Using the records below, find every line that includes "PBEsol" and copy it.

Stored items
--
Hg -11.273 2.31 2.574
Se -8.957 -8.366 4.537
Se -13.447 -4.23 4.497
Se -8.955 -4.165 4.505
Se -4.489 -4.162 4.506
Se -11.218 -0.431 4.474
Se -6.724 -0.368 4.499
Se -13.446 -8.338 4.603
Se -6.723 3.679 4.62
Hg -6.722 -2.72 5.633
Ba -6.724 -6.37 5.814
Ba -15.703 -6.163 6.055
Ba -11.196 -6.163 6.055
Ba -8.966 1.605 6.093
Hg -11.089 -2.197 6.212
Se -15.868 -3.639 8.234
Se -11.019 -3.638 8.234
Se -11.233 0.415 8.245
Se -9.009 4.173 8.303
Ba -13.45 -1.761 9.733
Hg -11.244 2.429 9.733
Ba -9.023 -1.541 9.882
Se -11.22 -0.494 11.947

Hg in place of one Se atom (Ba12Hg13Se23, charge -1, atomic moments summing to 0.6 μB), relaxed in r2SCAN:
48
Lattice="-6.7235 -7.8735 7.4079 -6.7235 7.8735 7.4079 -6.7235 -7.8735 -7.4079" pbc="T T T"
Hg -9.022 -5.654 -4.851
Se -9.01 -8.243 -2.949
Se -9.028 -4.176 -2.838
Se -4.474 -4.099 -2.764
Ba -11.295 -6.189 -1.375
Ba -6.734 -6.196 -1.365
Hg -2.412 -2.543 -1.403
Hg -9.174 -10.148 -1.339
Hg -6.593 -2.33 -1.203
Hg -11.254 -2.18 -1.132
Se -6.768 0.5 0.737
Se -2.254 0.511 0.744
Se -8.978 -7.404 0.777
Se -11.299 0.523 0.793
Se -13.461 -7.459 0.856
Se -11.225 -3.651 0.873
Se -6.721 -3.696 0.896
Hg -13.041 -12.391 1.687
Ba -13.494 -1.62 2.291
Ba -11.162 -9.44 2.376
Ba -8.966 -1.565 2.358
Ba -4.576 -1.536 2.366
Hg -13.535 -5.599 2.518
Hg -8.986 -5.586 2.476
Hg -10.203 2.126 2.68
Hg -7.107 1.943 2.823
Se -13.449 -8.356 4.519
Se -8.965 -8.336 4.529
Se -13.507 -4.156 4.55
Se -8.967 -4.179 4.527
Se -4.492 -4.169 4.494
Se -11.274 -0.426 4.471
Se -6.773 -0.365 4.558
Se -6.804 3.751 4.626
Ba -6.725 -6.248 5.881
Ba -15.744 -6.228 6.046
Ba -11.24 -6.181 6.027
Ba -8.986 1.598 6.111
Hg -11.165 -2.219 6.184
Hg -6.417 -2.542 6.492
Se -11.074 -3.659 8.206
Se -15.819 -3.635 8.17
Se -11.237 0.41 8.233
Se -9.028 4.212 8.316
Ba -13.472 -1.768 9.712
Hg -11.091 2.467 9.694
Ba -8.983 -1.634 9.776
Se -11.236 -0.482 11.857

Relaxed structures: MgTi4InN2

Films of MgTi4InN2 with (11-20) faces were cut to different thicknesses. Each has the bulk's composition, and bare surfaces. The in-plane lattice was held at the bulk's, and all atoms relaxed.

The (11-20) surface of MgTi4InN2 (P-6m2), 4.6 Å film, relaxed in r2SCAN:
24
Lattice="14.1897 0 0 0 5.3205 0 0 0 16.057" pbc="T T F"
In 7.095 1.067 6.375
Mg 0 2.62 6.47
Ti 2.613 0.716 6.622
Ti 11.576 0.716 6.622
Ti 4.651 2.769 6.593
Ti 9.539 2.769 6.593
N 3.622 4.404 6.589
N 10.567 4.404 6.589
Ti 4.782 0.012 8.029
Ti 9.408 0.012 8.029
N 3.638 1.765 8.029
N 10.552 1.765 8.029
Ti 2.491 3.518 8.029
Ti 11.699 3.518 8.029
In 7.095 3.693 8.029
Mg 0 5.313 8.029
Ti 2.613 0.716 9.435
Ti 11.576 0.716 9.435
Ti 4.651 2.769 9.464
Ti 9.539 2.769 9.464
N 3.622 4.404 9.468
N 10.567 4.404 9.468
Mg 0 2.62 9.587
In 7.095 1.067 9.682

The (11-20) surface of MgTi4InN2 (P-6m2), 4.6 Å film, relaxed in PBEsol:
24
Lattice="14.0679 0 0 0 5.2946 0 0 0 16.057" pbc="T T F"
In 7.034 1.048 6.392
Mg 0 2.627 6.45
Ti 2.587 0.713 6.637
Ti 11.481 0.713 6.637
Ti 4.619 2.752 6.617
Ti 9.448 2.752 6.617
N 3.591 4.382 6.591
N 10.477 4.382 6.591
Mg 0 0.006 8.029
Ti 4.736 0.013 8.029
Ti 9.332 0.013 8.029
N 3.598 1.755 8.029
N 10.47 1.755 8.029
Ti 2.467 3.498 8.029
Ti 11.601 3.498 8.029
In 7.034 3.67 8.029
Ti 2.587 0.713 9.42
Ti 11.481 0.713 9.42
Ti 4.619 2.752 9.44
Ti 9.448 2.752 9.44
N 3.591 4.382 9.466
N 10.477 4.382 9.466
Mg 0 2.627 9.607
In 7.034 1.048 9.665

The (11-20) surface of MgTi4InN2 (P-6m2), 6.1 Å film, relaxed in r2SCAN:
32
Lattice="14.1897 0 0 0 5.3205 0 0 0 17.5856" pbc="T T F"
In 7.095 1.076 6.439
Mg 0 2.593 6.529
Ti 4.607 2.757 6.548
Ti 9.583 2.757 6.548
Ti 2.593 0.713 6.575
Ti 11.597 0.713 6.575
N 3.616 4.408 6.63
N 10.574 4.408 6.63
In 7.095 3.68 7.882
Mg 0 5.289 7.945
N 3.625 1.771 7.987
N 10.565 1.771 7.987
Ti 4.74 0.013 8.057
Ti 9.45 0.013 8.057
Ti 2.512 3.527 8.1
Ti 11.677 3.527 8.1
Ti 2.512 0.867 9.486
Ti 11.677 0.867 9.486
Ti 4.74 2.673 9.529
Ti 9.45 2.673 9.529
Mg 0 2.629 9.641
N 3.625 4.432 9.599
N 10.565 4.432 9.599
In 7.095 1.019 9.704
Ti 4.607 0.097 11.037
Ti 9.583 0.097 11.037
N 3.616 1.748 10.956
N 10.574 1.748 10.956
Ti 2.593 3.373 11.011
Ti 11.597 3.373 11.011
In 7.095 3.737 11.146
Mg 0 5.253 11.056

The (11-20) surface of MgTi4InN2 (P-6m2), 6.1 Å film, relaxed in PBEsol:
32
Lattice="14.0679 0 0 0 5.2946 0 0 0 17.5856" pbc="T T F"
In 7.034 1.052 6.452
Mg 0 2.597 6.511
Ti 2.571 0.708 6.594
Ti 11.497 0.708 6.594
Ti 4.579 2.748 6.577
Ti 9.489 2.748 6.577
N 3.583 4.386 6.636
N 10.485 4.386 6.636
In 7.034 3.655 7.893
Mg 0 5.266 7.946
N 3.589 1.763 7.994
N 10.479 1.763 7.994
Ti 4.696 0.016 8.066
Ti 9.372 0.016 8.066
Ti 2.492 3.508 8.107
Ti 11.576 3.508 8.107
Ti 2.492 0.86 9.479
Ti 11.576 0.86 9.479
Ti 4.696 2.664 9.519
Ti 9.372 2.664 9.519
Mg 0 2.619 9.64
N 3.589 4.41 9.592
N 10.479 4.41 9.592
In 7.034 1.008 9.693
N 3.583 1.739 10.95
N 10.485 1.739 10.95
Ti 4.579 0.1 11.008
Ti 9.489 0.1 11.008
Ti 2.571 3.355 10.992
Ti 11.497 3.355 10.992
In 7.034 3.699 11.133
Mg 0 5.245 11.074

The (11-20) surface of MgTi4InN2 (P-6m2), 7.6 Å film, relaxed in r2SCAN:
40
Lattice="14.1897 0 0 0 5.3205 0 0 0 19.1141" pbc="T T F"
In 7.095 1.023 6.332
Mg 0 2.61 6.462
Ti 2.583 0.728 6.584
Ti 11.607 0.728 6.584
Ti 4.602 2.761 6.554
Ti 9.587 2.761 6.554
N 3.587 4.408 6.615
N 10.603 4.408 6.615
In 7.095 3.642 7.834
Ti 4.747 0.015 8.009
Ti 9.443 0.015 8.009
N 3.62 1.773 8.013
N 10.57 1.773 8.013
Mg 0 5.307 7.999
Ti 2.493 3.527 8.072
Ti 11.697 3.527 8.072
Ti 2.549 0.886 9.557
In 7.095 0.922 9.557
Ti 11.641 0.886 9.557
Mg 0 2.62 9.557
Ti 4.719 2.664 9.557
Ti 9.471 2.664 9.557
N 3.639 4.443 9.557
N 10.551 4.443 9.557
Ti 2.493 3.527 11.042
Ti 11.697 3.527 11.042
Ti 4.747 0.015 11.105
Ti 9.443 0.015 11.105
N 3.62 1.773 11.101
N 10.57 1.773 11.101
Mg 0 5.307 11.115
In 7.095 3.642 11.28
Ti 2.583 0.728 12.53
Ti 11.607 0.728 12.53
N 3.587 4.408 12.499
N 10.603 4.408 12.499
Ti 4.602 2.761 12.56
Ti 9.587 2.761 12.56
Mg 0 2.61 12.652
In 7.095 1.023 12.782

The (11-20) surface of MgTi4InN2 (P-6m2), 7.6 Å film, relaxed in PBEsol:
40
Lattice="14.0679 0 0 0 5.2946 0 0 0 19.1141" pbc="T T F"
In 7.034 1.001 6.356
Mg 0 2.625 6.446
Ti 2.566 0.722 6.602
Ti 11.502 0.722 6.602
Ti 4.577 2.746 6.59
Ti 9.49 2.746 6.59
N 3.56 4.385 6.623
N 10.508 4.385 6.623
In 7.034 3.62 7.864
Ti 4.702 0.019 8.025
Ti 9.366 0.019 8.025
N 3.582 1.763 8.022
N 10.486 1.763 8.022
Mg 0 5.288 8.004
Ti 2.473 3.505 8.08
Ti 11.595 3.505 8.08
Ti 2.53 0.883 9.557
In 7.034 0.926 9.557
Ti 11.538 0.883 9.557
Mg 0 2.605 9.557
Ti 4.67 2.651 9.557
Ti 9.398 2.651 9.557
N 3.603 4.419 9.557
N 10.465 4.419 9.557
Ti 2.473 3.505 11.034
Ti 11.595 3.505 11.034
Ti 4.702 0.019 11.089
Ti 9.366 0.019 11.089
N 3.582 1.763 11.092
N 10.486 1.763 11.092
Mg 0 5.288 11.11
In 7.034 3.62 11.25
Ti 2.566 0.722 12.512
Ti 11.502 0.722 12.512
Ti 4.577 2.746 12.524
Ti 9.49 2.746 12.524
N 3.56 4.385 12.491
N 10.508 4.385 12.491
Mg 0 2.625 12.668
In 7.034 1.001 12.758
--
**RESPONSE BELOW**
The (11-20) surface of MgTi4InN2 (P-6m2), 4.6 Å film, relaxed in PBEsol:
The (11-20) surface of MgTi4InN2 (P-6m2), 6.1 Å film, relaxed in PBEsol:
The (11-20) surface of MgTi4InN2 (P-6m2), 7.6 Å film, relaxed in PBEsol:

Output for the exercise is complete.